Instructions to follow -> Only lines containing the string "above" belong in the answer; find them in the records and copy them.

================================

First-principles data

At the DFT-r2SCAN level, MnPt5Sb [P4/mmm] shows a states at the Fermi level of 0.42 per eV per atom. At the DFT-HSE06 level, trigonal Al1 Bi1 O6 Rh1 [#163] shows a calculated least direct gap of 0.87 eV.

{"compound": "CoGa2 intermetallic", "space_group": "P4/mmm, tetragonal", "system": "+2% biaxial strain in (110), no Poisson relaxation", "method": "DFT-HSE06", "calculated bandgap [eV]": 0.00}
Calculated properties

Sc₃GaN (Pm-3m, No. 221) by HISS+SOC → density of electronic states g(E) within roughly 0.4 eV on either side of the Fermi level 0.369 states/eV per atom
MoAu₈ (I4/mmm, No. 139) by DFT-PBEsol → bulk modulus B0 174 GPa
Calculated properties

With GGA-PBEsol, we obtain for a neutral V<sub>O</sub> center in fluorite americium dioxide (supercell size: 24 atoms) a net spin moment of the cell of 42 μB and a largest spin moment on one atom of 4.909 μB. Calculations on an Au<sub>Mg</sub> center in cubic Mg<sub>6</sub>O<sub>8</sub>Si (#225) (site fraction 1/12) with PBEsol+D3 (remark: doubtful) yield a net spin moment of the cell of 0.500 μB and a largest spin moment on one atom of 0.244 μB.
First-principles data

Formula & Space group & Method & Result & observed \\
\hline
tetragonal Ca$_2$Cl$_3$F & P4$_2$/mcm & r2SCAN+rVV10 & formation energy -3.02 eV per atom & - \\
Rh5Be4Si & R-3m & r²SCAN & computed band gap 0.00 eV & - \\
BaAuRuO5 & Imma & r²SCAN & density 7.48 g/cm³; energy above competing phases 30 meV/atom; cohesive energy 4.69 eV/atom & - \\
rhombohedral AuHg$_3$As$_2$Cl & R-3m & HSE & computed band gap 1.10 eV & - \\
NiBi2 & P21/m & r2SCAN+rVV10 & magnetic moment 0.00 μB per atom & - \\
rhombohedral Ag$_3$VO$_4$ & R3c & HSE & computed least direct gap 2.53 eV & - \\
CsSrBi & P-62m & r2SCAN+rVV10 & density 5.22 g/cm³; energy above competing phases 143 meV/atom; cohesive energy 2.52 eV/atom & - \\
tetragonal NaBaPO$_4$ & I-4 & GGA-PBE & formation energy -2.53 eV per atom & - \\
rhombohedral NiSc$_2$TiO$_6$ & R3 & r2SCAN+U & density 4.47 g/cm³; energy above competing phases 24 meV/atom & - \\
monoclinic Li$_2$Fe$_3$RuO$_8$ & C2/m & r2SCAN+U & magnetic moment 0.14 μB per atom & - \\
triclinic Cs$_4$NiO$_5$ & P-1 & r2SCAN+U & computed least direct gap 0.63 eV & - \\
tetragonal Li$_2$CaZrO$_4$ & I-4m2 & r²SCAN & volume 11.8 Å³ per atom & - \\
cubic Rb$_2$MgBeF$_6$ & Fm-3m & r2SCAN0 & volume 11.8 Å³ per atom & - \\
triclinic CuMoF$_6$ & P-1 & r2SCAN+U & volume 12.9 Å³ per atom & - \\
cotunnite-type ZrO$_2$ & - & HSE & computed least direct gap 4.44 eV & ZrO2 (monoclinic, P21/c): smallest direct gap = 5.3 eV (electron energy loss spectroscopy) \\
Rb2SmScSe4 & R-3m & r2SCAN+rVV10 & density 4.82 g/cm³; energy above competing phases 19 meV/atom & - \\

================================

Your response ->
BaAuRuO5 & Imma & r²SCAN & density 7.48 g/cm³; energy above competing phases 30 meV/atom; cohesive energy 4.69 eV/atom & - \\
CsSrBi & P-62m & r2SCAN+rVV10 & density 5.22 g/cm³; energy above competing phases 143 meV/atom; cohesive energy 2.52 eV/atom & - \\
rhombohedral NiSc$_2$TiO$_6$ & R3 & r2SCAN+U & density 4.47 g/cm³; energy above competing phases 24 meV/atom & - \\
Rb2SmScSe4 & R-3m & r2SCAN+rVV10 & density 4.82 g/cm³; energy above competing phases 19 meV/atom & - \\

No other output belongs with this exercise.